3 Things to Understand About Selling Your Business
As a business owner, you worked diligently to build a company ripe for acquisition. However, most owners learn quickly that selling a software company is a demanding process.
How demanding? Consider this:
- Your buyers may turn your company inside out with an extensive due diligence process.
- Expect to work harder than ever before, keeping your business running during the all-consuming negotiations.
- And your employees? Just try keeping them focused while their suspicious minds wonder about what’s happening.
We continually meet business owners who are surprised by these considerations, or other parts of the sales process.
That’s why it’s important to understand what you are getting into.
In fact, it’s the most critical step an owner can take when thinking about selling their company – make sure you understand the sales process.
If you believe the time is right to sell, continue reading this post.
We’ve divided the sales process into three parts – the due diligence phase, the negotiating phase, and the final deal – and provided some lessons learned for each phase.
1. The Due Diligence Phase
Once the potential buyer has decided to move forward, they almost always begin a phase of due diligence.
Don’t be alarmed by the depth of their investigation. Your buyers could request everything imaginable, including:
- Financial information
- Customer references
- Insurance documents
That’s common. People want certainty before moving ahead. Do your best to help them get answers to their questions.
However, pay attention to the timing. They should do it right, but their due diligence shouldn’t drag on for so long that it takes momentum away from the sales process.
If it does, reel them back in and press them about moving forward.
It’s your business to sell through a competitive market process. They shouldn’t hijack that process.
2. The Negotiation Phase
When you reach the negotiation phase you should begin to appreciate that selling your company is hard work!
At this stage, clear the decks for some serious work ahead.
It’s good to know in advance that you may need to crunch some numbers, as well as keep focused on productivity.
Determine your Baseline Value
The negotiations may stumble over differing perspectives on what the company is worth.
Don’t let the prospective buyers taint your point of view.
Determine the value beforehand. Develop your baseline numbers, and enter the negotiations with those in mind.
You cannot negotiate properly without a baseline. It serves as a guide of fair market value.
Keep Employees Performing
The sales process naturally impacts your employees. It’s almost inevitable.
Even if you haven’t made an announcement, chances are they have heard something, or they can feel it coming. People are naturally gifted at detecting when their environment is about to shift.

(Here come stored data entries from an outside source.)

Si 8.093 6.009 10.103
N -1.96 6.214 10.101
N 6.363 6.197 10.099
N 2.184 6.587 10.101
N 8.769 7.599 10.112
Si -2.669 7.8 10.095
Si 7.736 8.989 10.098
Si 1.504 9.808 10.098
N -0.222 9.988 10.099
N 4.611 10.006 10.097
N -4.403 10.394 10.1
N 6.796 1.39 11.539
N 4.431 4.792 11.546
Si 5.416 6.218 11.549
N -2.199 8.615 11.538
N 1.938 8.973 11.55
N 6.79 9.025 11.548
N 10.997 0.993 11.553
N 1.946 1.383 11.552
Si 5.087 1.571 11.553
Si -1.171 2.407 11.564
Si 9.244 3.602 11.571
N -2.19 3.802 11.65
N 0.227 5.204 11.563
N 8.535 5.186 11.562
Si -1.502 5.391 11.568
Si 2.659 7.408 11.56
Si 5.069 9.193 11.565
Si -1.172 9.999 11.559
Si -3.917 11.204 11.563
N 4.382 7.599 11.655
N -2.199 11.392 11.657
N 8.719 2.728 12.927
N -2 6.284 12.927
Si 10.459 0.233 13.029
Si 7.73 1.358 13.013
Si 1.541 2.219 13.019
N -0.158 2.426 12.962
N 4.569 2.425 12.955
Si 3.906 3.992 12.985
Si 1.16 5.159 13.016
Si 8.13 6.018 13.022
N 6.398 6.221 12.988
N 2.181 6.53 12.964
Si -2.699 7.824 13.006
Si 7.721 8.974 13.014
Si 1.525 9.813 13.018
N -0.179 10.005 12.966
N 4.555 10.042 12.968
N -4.414 10.35 12.977
N 8.754 7.614 13.129
N 2.184 11.388 13.138
N 2.22 3.803 13.171
H 4.131 1.803 13.632
H -0.497 3.107 13.639
H 6.129 7.004 13.592
H 4.108 9.418 13.641
H -3.641 10.245 13.633
H -0.49 10.71 13.635
H 2.923 6.537 13.659
H 9.126 3.045 13.799
H -1.901 5.783 13.802
H 5.422 5.269 13.893
O 4.558 4.853 14.246
H 1.865 0.449 14.261
O 10.944 1.052 14.348
O 6.764 1.31 14.33
H 11.863 1.346 14.28
O 2.055 1.399 14.333
H 6.082 1.994 14.318
O 0.133 5.12 14.301
O 8.603 5.138 14.316
H 1.817 8.06 14.319
O -2.26 8.683 14.325
O 6.747 8.912 14.321
H -1.333 8.964 14.277
O 2.034 9.002 14.338
H 6 9.53 14.265
H 0.595 5.034 15.142
H 8.267 5.439 15.166
F 4.276 7.249 15.301
F 2.495 5.515 15.916
F 6.162 5.713 16.168
Mo 4.309 5.704 16.36
F 4.348 3.914 16.784
O 4.165 6.38 17.865

A slab (F4H36MoN60O10Si45), relaxed in r2SCAN+rVV10 with the first 60 atoms held:
156
Lattice="13.1581 0 0 -6.5791 11.3953 0 0 0 27.5" pbc="T T F"
H 10.907 0.976 6
H 6.859 1.361 6
H 1.971 1.461 6
H 4.328 4.775 6
H 0.28 5.159 6
H 8.55 5.26 6
H -2.251 8.573 6
H 6.859 8.958 6
H 1.971 9.058 6
H 4.546 1.866 6.36
H -0.657 2.727 6.36
H 9.268 3.005 6.359
H -2.033 5.664 6.36
H 5.922 6.525 6.36
H 2.69 6.803 6.359
H 4.546 9.463 6.36
H -0.657 10.323 6.36
H -3.89 10.602 6.359
N 8.772 0 7.197
Si 10.487 0.212 7.197
Si 7.731 1.378 7.197
Si 1.52 2.207 7.197
N -0.203 2.392 7.197
N 4.609 2.426 7.197
N 8.752 2.779 7.197
N 2.193 3.798 7.197
Si 3.908 4.011 7.197
Si 1.152 5.177 7.197
Si 8.099 6.006 7.197
N -1.97 6.225 7.197
N 6.376 6.19 7.197
N 2.173 6.577 7.197
N -4.386 7.597 7.197
Si -2.672 7.809 7.197
Si 7.731 8.975 7.197
Si 1.52 9.804 7.197
N -0.203 9.989 7.197
N 4.609 10.023 7.197
N -4.406 10.375 7.197
N 4.386 0 8.649
N 10.985 1.02 8.649
N 1.97 1.372 8.649
N 6.782 1.406 8.649
Si 5.059 1.591 8.649
Si -1.152 2.42 8.649
Si 9.251 3.586 8.649
N -2.193 3.798 8.649
N 4.406 4.818 8.649
N 0.203 5.205 8.649
N 8.549 5.171 8.649
Si -1.52 5.39 8.649
Si 5.427 6.218 8.649
Si 2.672 7.384 8.649
N 4.386 7.597 8.649
N -2.173 8.617 8.649
N 1.97 8.969 8.649
N 6.782 9.003 8.649
Si 5.059 9.188 8.649
Si -1.152 10.017 8.649
Si -3.908 11.183 8.649
N 8.772 0 10.119
Si 10.493 0.198 10.099
Si 7.74 1.391 10.098
Si 1.504 2.209 10.097
N -0.221 2.396 10.1
N 4.614 2.409 10.101
N 8.766 2.791 10.1
N 2.192 3.798 10.116
Si 3.912 3.997 10.099
Si 1.16 5.189 10.097
Si 8.084 6.008 10.097
N -1.966 6.207 10.1
N 6.358 6.194 10.098
N 2.186 6.589 10.1
N -4.386 7.597 10.119
Si -2.665 7.796 10.098
Si 7.74 8.988 10.099
Si 1.505 9.806 10.098
N -0.221 9.996 10.1
N 4.614 10.005 10.101
N -4.392 10.388 10.1
N 10.996 0.993 11.55
N 1.944 1.375 11.547
N 4.409 4.796 11.549
N 0.219 5.226 11.547
N 8.53 5.176 11.547
N -2.161 8.593 11.549
N 1.943 8.973 11.549
N 6.801 1.429 11.551
Si 5.081 1.591 11.566
Si -1.164 2.403 11.565
Si 9.246 3.604 11.564
Si -1.501 5.386 11.563
Si 5.414 6.202 11.562
Si 2.664 7.403 11.564
N 6.799 9.027 11.552
Si 5.078 9.183 11.566
Si -1.164 10.004 11.564
Si -3.913 11.202 11.563
N 4.387 0.003 11.665
N -2.191 3.797 11.664
N 4.385 7.596 11.663
N 6.419 6.212 12.949
Si 10.472 0.221 13.018
Si 7.734 1.36 13.017
Si 1.538 2.217 13.013
N -0.167 2.414 12.97
N 4.576 2.452 12.975
N 8.759 2.736 12.971
Si 3.89 4.025 13.017
Si 1.151 5.156 13.013
Si 8.115 6.018 13.008
N -2.01 6.244 12.969
N 2.175 6.532 12.969
Si -2.686 7.821 13.016
Si 7.732 8.955 13.016
Si 1.538 9.815 13.016
N -0.165 10.019 12.97
N 4.573 10.041 12.974
N -4.401 10.33 12.969
N 8.774 0 13.142
N 2.191 3.797 13.131
N -4.383 7.598 13.141
H 4.111 1.832 13.639
H 9.526 2.648 13.637
H -0.472 3.126 13.635
H -2.471 5.624 13.634
H 2.942 6.444 13.636
H 4.112 9.421 13.64
H -3.632 10.24 13.633
H -0.47 10.731 13.633
H 6.074 6.841 13.67
H 1.874 0.442 14.25
H -1.31 9.001 14.242
O 10.922 1.091 14.323
O 6.755 1.319 14.322
O 2.067 1.391 14.318
H 11.841 1.396 14.261
H 6.033 1.964 14.256
H 8.44 4.255 14.278
O 4.286 4.887 14.343
O 0.173 5.111 14.319
O 8.639 5.204 14.328
H -0.548 5.757 14.258
H 1.868 8.039 14.255
O -2.226 8.69 14.318
O 6.772 8.92 14.338
O 2.062 8.987 14.321
H 6.04 9.554 14.285
H 5.21 5.14 14.448
F 6.26 6.343 15.886
O 8.747 7.612 16.33
Mo 7.462 6.987 17.154
F 7.859 5.213 17.446
F 6.264 8.366 17.37
F 7.887 7.242 18.924

A slab (F4H36MoN60O10Si45), relaxed in r2SCAN+rVV10 with the first 60 atoms held:
156
Lattice="13.1581 0 0 -6.5791 11.3953 0 0 0 27.5" pbc="T T F"
H 10.907 0.976 6
H 6.859 1.361 6
H 1.971 1.461 6
H 4.328 4.775 6
H 0.28 5.159 6
H 8.55 5.26 6
H -2.251 8.573 6
H 6.859 8.958 6
H 1.971 9.058 6
H 4.546 1.866 6.36
H -0.657 2.727 6.36
H 9.268 3.005 6.359
H -2.033 5.664 6.36
H 5.922 6.525 6.36
H 2.69 6.803 6.359
H 4.546 9.463 6.36
H -0.657 10.323 6.36
H -3.89 10.602 6.359
N 8.772 0 7.197
Si 10.487 0.212 7.197
Si 7.731 1.378 7.197
Si 1.52 2.207 7.197
N -0.203 2.392 7.197
N 4.609 2.426 7.197
N 8.752 2.779 7.197
N 2.193 3.798 7.197
Si 3.908 4.011 7.197
Si 1.152 5.177 7.197
Si 8.099 6.006 7.197
N -1.97 6.225 7.197
N 6.376 6.19 7.197
N 2.173 6.577 7.197
N -4.386 7.597 7.197
Si -2.672 7.809 7.197
Si 7.731 8.975 7.197
Si 1.52 9.804 7.197
N -0.203 9.989 7.197
N 4.609 10.023 7.197
N -4.406 10.375 7.197
N 4.386 0 8.649
N 10.985 1.02 8.649
N 1.97 1.372 8.649
N 6.782 1.406 8.649
Si 5.059 1.591 8.649
Si -1.152 2.42 8.649
Si 9.251 3.586 8.649
N -2.193 3.798 8.649
N 4.406 4.818 8.649
N 0.203 5.205 8.649
N 8.549 5.171 8.649
Si -1.52 5.39 8.649
Si 5.427 6.218 8.649
Si 2.672 7.384 8.649
N 4.386 7.597 8.649
N -2.173 8.617 8.649
N 1.97 8.969 8.649
N 6.782 9.003 8.649
Si 5.059 9.188 8.649
Si -1.152 10.017 8.649
Si -3.908 11.183 8.649
N 8.771 0.003 10.111
Si 10.49 0.2 10.096
Si 7.74 1.392 10.099
Si 1.506 2.212 10.094
N -0.219 2.398 10.098
N 4.613 2.404 10.102
N 8.767 2.793 10.101
N 2.197 3.797 10.11
Si 3.916 3.993 10.098
Si 1.164 5.186 10.096
Si 8.08 6.005 10.099
N -1.96 6.213 10.106
N 6.356 6.197 10.101
N 2.182 6.591 10.101
N 8.771 7.595 10.122
Si -2.669 7.797 10.099
Si 7.738 8.984 10.093
Si 1.508 9.807 10.098
N -0.222 9.984 10.106
N 4.612 10.007 10.098
N -4.393 10.382 10.095
N 10.997 0.998 11.544
N 1.948 1.373 11.539
N 6.8 1.424 11.549
N 4.418 4.789 11.547
N 0.224 5.202 11.544
N 1.966 8.986 11.544
N 6.789 9.019 11.538
Si -3.91 11.202 11.549
Si 5.083 1.582 11.568
Si -1.162 2.407 11.562
Si 9.247 3.603 11.568
N 8.522 5.173 11.551
Si -1.489 5.386 11.569
Si 5.407 6.203 11.564
Si 2.652 7.403 11.573
N -2.187 8.605 11.563
Si 5.064 9.183 11.561
Si -1.152 9.997 11.58
N -2.19 3.802 11.669
N 4.377 7.594 11.669
N -2.19 11.388 11.671
N -4.42 10.329 12.947
Si 10.471 0.227 13.011
Si 7.727 1.354 13.02
Si 1.541 2.21 13.006
N -0.163 2.405 12.966
N 4.578 2.444 12.97
N 8.753 2.736 12.97
Si 3.894 4.018 13.013
Si 1.154 5.138 13.011
Si 8.105 6 13.018
N 6.405 6.211 12.969
N -1.983 6.266 12.965
N 2.144 6.528 12.963
Si -2.705 7.794 12.988
Si 7.714 8.953 12.995
Si 1.546 9.816 13.015
N -0.152 9.952 12.966
N 4.581 10.048 12.971
N 8.778 0.006 13.118
N 2.202 3.783 13.115
N 8.754 7.592 13.137
H 4.134 1.824 13.646
H 9.518 2.646 13.638
H -0.467 3.112 13.636
H 6.091 6.907 13.643
H 4.107 9.431 13.632
H -3.673 10.34 13.634
H -2.297 5.653 13.714
H 2.857 6.53 13.688
H -0.55 10.422 13.774
H 11.841 1.402 14.249
H 1.785 0.462 14.302
O 10.923 1.094 14.318
O 6.77 1.327 14.336
O 2.059 1.389 14.322
H 6.049 1.972 14.281
H 8.449 4.243 14.278
O 4.336 4.876 14.328
O 0.194 4.995 14.324
H 5.257 5.173 14.279
O 8.626 5.196 14.335
O 6.767 8.927 14.325
O 2.156 9.051 14.323
H 6.031 9.558 14.256
O -2.355 8.63 14.423
H 1.739 8.205 14.52
H -0.27 5.795 14.591
H -3.203 8.667 14.893
F 0.111 7.562 15.328
F -0.542 9.954 16.022
F -2.024 6.657 16.288
Mo -1.158 8.285 16.503
F -2.787 9.024 16.985
O -0.425 8.075 17.969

However, it’s critically important that productivity remain high. A drop in performance can hurt the entire process. Keep your people focused.
3. The Final Deal
You’re in the home stretch and the finish line is in sight. Are you sprinting to the finish? Not so fast.
Remember: you’re selling the entire company. You cannot simply accept an offer because that’s the next step in the process.
You must be convinced (beyond a reasonable doubt - your legal counsel will tell you) that this is the best offer – the result of a competitive, market-based process.
Too many owners are swept away and let the momentum of the sales process carry them towards the finish. It took years to build the company. Be sure you know that when you sign the final deal, you’re doing it purposefully and happily.
Your Turn
Are you preparing to sell your software company? Have you encountered challenges along the way that you didn’t anticipate? What lessons have you learned? Share your thoughts and questions with us on Facebook, LinkedIn, or Twitter, and don’t forget to share this post if you found it useful.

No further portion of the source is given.